What you should do:
Using the text on the LQAC2 quasar catalogue, answer these questions.
1. Which three estimators does the morphological characterization of the quasars come from?
2. How many quasars come from the Very Long Baseline Array (VLBA)?
3. How many quasars does the whole LQAC2 contain?

Text section:
We carry out our study starting from the LQAC2 compiled catalogue. Recall that one of its main objectives was to recompute the equatorial coordinates of the quasars of the compilation from algorithms leading to an optimized accuracy of the positions of the objects. These algorithms were exactly those used in the construction of the Large Quasar Reference Frame (LQRF) by Andrei et al. (2009). In addition, the LQAC2 contains extended multibands photometry, radiofluxes, redshifts, a new calculation of the absolute magnitudes in two bands (b and i), and finally a morphological characterization of the quasars from three estimators (skewness, roundness, and normalness).
2. Astrometric improvement
One of the main aims of the LQAC, and more specifically of its second release the LQAC2, was to recalculate the equatorial coordinates of the quasars compiled in the various catalogues included in the compilation in a more accurate manner. Of course, we could exclude from this recalculation the catalogues of radio quasars observed with the VeryLongBaseline Interferometry (VLBI) technique, which give positions of the objects at the level of milliarcseconds. These include the 3414 quasars of the International Celestial Reference Frame (ICRF2, Ma et al. 2009; Bobholtz et al. 2010), 5198 from the Very Long Baseline Array (VLBA), 1858 from the Very Large Array (VLA, Claussen 2006) and 2118 from Jodrell BankVLA Astrometric Survey (JVAS). Notice that the positional offset between the radio VLBI centre and the photocentre of these quasars is subject to particular recent investigations (Orosz & Frey 2013; Zacharias & Zacharias 2014). These objects with optimal astrometric quality at radio wavelengths represent only a small part of the LQAC2. The four catalogues concerned gather no more than 5717 quasars with respect to the 187 504 quasars of the whole LQAC2, that is to say, a mere 3.05%. Thus, although the objects concerned are fundamental in terms of astrometric standards and references, their relative proportion is very small.

Provided material:
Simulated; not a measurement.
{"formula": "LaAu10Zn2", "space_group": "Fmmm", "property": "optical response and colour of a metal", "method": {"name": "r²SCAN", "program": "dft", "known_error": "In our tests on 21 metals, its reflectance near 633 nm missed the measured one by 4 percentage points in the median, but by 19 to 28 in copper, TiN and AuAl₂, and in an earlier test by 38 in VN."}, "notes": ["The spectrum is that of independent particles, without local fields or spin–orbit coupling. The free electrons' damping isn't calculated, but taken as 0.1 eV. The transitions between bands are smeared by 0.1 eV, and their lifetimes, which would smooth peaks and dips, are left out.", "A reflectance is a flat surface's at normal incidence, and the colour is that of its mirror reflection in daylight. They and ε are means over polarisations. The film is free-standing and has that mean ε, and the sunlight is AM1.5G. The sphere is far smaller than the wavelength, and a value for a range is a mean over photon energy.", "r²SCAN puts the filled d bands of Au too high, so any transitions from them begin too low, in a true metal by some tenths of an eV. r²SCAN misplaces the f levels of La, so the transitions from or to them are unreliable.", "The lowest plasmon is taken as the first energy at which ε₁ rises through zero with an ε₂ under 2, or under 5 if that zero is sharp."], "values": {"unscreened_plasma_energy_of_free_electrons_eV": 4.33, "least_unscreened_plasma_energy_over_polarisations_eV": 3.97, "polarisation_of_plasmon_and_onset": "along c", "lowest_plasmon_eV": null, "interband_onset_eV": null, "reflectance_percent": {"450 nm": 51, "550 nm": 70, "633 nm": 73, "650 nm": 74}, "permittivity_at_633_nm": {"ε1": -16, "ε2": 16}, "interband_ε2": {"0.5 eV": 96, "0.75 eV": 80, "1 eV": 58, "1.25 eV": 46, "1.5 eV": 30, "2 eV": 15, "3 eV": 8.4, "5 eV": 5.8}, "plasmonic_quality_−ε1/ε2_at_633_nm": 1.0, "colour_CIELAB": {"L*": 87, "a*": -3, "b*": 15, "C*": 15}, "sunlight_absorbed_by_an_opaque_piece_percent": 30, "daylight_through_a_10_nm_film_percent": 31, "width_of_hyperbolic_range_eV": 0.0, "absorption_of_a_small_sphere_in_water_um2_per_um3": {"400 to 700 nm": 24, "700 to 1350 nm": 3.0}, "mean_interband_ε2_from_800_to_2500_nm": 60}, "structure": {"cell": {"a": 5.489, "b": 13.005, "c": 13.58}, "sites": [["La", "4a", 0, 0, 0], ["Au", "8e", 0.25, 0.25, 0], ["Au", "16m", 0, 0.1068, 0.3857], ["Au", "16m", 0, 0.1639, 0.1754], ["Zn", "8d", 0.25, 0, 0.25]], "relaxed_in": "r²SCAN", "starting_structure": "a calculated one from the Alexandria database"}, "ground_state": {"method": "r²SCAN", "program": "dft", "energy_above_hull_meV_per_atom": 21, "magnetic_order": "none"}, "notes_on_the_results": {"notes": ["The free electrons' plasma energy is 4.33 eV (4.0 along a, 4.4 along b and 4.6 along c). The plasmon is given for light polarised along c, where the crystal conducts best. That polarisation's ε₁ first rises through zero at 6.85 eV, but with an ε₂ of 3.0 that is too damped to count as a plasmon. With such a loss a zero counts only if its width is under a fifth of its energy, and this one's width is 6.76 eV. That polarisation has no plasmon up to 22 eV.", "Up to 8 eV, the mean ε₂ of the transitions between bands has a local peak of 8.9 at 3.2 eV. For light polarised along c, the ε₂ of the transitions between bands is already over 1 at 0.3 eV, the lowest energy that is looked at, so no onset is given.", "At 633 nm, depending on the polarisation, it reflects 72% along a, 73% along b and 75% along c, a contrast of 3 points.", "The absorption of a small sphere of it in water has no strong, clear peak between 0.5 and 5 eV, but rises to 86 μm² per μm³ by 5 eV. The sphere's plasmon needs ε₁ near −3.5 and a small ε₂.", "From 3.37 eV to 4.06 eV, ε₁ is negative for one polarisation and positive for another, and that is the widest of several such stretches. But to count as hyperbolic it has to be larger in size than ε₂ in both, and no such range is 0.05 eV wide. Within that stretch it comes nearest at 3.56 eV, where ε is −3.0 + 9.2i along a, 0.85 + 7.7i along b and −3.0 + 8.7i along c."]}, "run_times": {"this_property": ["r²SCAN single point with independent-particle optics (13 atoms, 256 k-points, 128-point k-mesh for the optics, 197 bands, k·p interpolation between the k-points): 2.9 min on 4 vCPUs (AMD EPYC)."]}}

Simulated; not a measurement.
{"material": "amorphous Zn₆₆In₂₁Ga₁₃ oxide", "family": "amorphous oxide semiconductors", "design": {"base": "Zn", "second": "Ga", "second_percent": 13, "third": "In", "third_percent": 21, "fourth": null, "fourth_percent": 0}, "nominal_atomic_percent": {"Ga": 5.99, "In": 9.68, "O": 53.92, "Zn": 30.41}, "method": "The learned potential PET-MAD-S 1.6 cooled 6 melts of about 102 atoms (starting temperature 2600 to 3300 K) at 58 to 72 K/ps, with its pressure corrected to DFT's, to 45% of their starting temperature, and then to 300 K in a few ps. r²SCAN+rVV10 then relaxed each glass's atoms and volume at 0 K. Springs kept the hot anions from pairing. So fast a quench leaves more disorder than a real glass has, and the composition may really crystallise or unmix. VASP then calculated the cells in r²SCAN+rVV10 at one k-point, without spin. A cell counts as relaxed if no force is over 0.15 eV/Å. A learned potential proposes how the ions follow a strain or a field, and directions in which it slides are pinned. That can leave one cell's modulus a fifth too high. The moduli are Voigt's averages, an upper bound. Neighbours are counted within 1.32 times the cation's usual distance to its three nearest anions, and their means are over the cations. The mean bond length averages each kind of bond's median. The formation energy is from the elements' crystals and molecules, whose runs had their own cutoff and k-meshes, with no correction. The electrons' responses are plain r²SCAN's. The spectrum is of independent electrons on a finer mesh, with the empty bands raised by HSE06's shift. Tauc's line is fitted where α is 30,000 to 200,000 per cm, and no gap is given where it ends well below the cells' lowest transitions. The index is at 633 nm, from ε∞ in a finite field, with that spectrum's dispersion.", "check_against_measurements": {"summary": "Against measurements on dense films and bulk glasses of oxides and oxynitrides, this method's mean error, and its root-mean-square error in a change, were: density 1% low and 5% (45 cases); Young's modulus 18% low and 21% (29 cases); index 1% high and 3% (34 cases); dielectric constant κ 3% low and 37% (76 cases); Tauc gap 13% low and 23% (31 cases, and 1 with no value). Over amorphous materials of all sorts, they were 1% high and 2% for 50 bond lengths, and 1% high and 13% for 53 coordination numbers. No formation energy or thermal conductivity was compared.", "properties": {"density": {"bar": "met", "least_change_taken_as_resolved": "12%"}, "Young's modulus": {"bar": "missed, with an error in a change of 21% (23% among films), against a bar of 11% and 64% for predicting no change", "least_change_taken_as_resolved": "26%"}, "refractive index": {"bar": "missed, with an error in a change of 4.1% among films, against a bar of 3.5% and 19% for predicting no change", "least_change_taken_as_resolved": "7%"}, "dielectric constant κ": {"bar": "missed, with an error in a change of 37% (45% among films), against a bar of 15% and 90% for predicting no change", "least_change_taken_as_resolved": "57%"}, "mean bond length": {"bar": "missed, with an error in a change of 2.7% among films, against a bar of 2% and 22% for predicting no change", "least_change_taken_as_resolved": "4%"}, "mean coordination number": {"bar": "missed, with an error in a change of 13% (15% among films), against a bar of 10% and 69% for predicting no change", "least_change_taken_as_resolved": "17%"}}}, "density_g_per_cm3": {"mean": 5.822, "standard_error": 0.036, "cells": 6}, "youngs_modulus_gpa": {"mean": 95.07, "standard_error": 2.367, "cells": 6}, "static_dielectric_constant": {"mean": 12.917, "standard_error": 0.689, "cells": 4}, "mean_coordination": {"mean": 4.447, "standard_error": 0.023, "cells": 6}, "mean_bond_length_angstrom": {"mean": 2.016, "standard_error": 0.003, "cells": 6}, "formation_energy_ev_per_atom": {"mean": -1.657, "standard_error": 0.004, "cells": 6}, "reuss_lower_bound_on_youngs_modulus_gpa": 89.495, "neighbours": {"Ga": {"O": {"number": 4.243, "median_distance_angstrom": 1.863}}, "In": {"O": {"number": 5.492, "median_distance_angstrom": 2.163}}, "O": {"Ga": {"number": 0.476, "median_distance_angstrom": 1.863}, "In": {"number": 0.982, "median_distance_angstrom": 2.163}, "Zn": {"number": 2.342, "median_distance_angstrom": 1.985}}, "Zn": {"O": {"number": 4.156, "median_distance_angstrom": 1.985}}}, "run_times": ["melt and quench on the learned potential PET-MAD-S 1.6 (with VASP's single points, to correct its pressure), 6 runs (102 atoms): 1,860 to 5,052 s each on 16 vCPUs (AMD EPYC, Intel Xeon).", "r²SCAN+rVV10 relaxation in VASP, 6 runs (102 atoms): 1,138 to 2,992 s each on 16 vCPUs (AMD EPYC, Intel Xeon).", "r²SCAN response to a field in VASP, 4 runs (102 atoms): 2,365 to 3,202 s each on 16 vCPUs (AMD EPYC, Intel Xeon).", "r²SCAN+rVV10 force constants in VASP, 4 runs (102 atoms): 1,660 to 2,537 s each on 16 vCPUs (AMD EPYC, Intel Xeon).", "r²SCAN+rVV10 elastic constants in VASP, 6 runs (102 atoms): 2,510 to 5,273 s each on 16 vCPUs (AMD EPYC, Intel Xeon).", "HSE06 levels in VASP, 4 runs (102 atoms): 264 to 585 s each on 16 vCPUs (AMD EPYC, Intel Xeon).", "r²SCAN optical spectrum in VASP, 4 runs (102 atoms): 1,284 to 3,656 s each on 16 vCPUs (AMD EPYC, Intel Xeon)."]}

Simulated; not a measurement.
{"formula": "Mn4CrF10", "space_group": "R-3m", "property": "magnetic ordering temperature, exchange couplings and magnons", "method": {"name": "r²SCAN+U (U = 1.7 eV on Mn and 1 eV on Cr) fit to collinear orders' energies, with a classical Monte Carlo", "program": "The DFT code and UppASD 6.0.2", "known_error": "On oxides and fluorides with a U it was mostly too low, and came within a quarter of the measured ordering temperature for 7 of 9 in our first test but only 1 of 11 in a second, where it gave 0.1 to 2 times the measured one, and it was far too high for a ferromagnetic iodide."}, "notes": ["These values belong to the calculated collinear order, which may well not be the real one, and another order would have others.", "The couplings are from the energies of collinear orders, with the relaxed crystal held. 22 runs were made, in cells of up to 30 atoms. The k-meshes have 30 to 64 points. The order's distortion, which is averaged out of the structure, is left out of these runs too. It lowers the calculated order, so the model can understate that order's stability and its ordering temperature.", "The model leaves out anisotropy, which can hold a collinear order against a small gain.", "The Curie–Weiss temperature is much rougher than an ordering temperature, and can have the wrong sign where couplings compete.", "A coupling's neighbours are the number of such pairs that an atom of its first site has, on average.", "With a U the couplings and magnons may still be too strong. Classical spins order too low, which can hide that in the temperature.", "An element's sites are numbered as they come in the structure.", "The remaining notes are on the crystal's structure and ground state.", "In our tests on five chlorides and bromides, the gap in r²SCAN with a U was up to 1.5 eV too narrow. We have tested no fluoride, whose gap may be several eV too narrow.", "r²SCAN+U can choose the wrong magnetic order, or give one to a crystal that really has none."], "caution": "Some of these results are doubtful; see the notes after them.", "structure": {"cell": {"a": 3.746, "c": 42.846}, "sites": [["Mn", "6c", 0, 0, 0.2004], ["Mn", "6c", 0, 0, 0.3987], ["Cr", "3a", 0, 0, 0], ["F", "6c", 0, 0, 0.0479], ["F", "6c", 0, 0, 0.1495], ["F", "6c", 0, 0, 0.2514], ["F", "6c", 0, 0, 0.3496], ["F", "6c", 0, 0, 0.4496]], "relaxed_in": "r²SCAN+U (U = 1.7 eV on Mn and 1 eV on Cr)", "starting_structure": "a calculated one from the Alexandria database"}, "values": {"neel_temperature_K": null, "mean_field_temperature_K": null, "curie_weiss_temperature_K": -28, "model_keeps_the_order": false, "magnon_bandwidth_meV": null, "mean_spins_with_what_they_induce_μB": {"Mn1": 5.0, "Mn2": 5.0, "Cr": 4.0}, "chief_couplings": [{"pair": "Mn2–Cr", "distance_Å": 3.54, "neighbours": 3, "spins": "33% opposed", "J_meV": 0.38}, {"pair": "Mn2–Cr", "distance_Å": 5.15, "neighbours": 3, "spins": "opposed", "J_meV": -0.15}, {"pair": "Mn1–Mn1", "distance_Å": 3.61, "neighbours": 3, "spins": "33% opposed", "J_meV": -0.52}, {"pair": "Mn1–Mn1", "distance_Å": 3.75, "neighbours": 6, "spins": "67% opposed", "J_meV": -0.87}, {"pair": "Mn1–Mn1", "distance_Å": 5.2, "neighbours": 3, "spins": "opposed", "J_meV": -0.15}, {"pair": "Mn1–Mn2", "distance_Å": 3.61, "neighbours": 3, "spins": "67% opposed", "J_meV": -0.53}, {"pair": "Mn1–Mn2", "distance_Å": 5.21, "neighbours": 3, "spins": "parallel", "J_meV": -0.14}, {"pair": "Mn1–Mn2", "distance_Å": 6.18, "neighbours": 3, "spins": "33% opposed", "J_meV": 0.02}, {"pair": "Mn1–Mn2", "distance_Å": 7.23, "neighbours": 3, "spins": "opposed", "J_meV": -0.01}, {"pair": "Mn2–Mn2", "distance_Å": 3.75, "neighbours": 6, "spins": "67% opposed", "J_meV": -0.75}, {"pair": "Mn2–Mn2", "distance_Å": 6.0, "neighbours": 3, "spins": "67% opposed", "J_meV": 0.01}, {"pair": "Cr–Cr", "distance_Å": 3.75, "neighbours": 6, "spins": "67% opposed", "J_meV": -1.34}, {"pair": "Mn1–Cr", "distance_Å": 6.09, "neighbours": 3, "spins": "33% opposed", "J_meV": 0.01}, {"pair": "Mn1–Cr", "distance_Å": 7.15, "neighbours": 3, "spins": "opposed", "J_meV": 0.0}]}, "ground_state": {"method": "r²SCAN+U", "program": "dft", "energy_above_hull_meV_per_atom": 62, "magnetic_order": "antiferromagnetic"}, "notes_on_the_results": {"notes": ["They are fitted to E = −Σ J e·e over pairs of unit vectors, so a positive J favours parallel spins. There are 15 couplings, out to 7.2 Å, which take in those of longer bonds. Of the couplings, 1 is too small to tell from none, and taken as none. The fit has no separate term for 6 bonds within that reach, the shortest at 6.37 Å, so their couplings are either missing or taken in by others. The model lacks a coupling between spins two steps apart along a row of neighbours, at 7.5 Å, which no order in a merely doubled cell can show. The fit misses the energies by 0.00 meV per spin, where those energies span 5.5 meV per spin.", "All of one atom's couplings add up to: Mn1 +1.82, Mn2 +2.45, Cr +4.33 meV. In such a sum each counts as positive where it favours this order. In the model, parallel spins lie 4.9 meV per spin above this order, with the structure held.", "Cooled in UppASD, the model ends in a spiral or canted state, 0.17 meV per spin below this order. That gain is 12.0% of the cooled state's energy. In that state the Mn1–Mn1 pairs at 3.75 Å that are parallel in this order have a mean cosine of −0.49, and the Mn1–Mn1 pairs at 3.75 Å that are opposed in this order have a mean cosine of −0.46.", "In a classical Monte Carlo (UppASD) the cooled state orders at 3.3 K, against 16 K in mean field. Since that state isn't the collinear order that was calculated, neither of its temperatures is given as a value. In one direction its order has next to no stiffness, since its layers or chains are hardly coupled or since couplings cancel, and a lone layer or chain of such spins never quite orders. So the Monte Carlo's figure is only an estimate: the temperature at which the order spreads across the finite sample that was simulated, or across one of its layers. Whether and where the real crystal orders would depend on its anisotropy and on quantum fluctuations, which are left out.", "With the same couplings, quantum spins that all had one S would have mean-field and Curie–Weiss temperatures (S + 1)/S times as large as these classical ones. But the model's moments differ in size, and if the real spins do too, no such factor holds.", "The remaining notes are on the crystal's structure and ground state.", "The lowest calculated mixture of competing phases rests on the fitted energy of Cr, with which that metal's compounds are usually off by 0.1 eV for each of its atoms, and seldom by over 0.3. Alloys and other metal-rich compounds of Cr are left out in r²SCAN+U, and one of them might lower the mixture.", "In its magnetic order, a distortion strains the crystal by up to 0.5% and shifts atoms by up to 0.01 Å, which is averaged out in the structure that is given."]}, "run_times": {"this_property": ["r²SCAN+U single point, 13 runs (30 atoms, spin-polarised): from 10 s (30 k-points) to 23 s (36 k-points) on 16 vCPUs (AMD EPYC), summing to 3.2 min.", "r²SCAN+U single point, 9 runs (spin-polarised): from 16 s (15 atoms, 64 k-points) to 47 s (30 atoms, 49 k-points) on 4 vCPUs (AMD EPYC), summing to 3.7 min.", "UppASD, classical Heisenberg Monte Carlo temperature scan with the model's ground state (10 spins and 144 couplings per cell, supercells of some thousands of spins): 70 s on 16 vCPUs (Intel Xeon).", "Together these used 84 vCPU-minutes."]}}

Output for this exercise:
1. Skewness, roundness, and normalness.
2. 5198.
3. 187 504.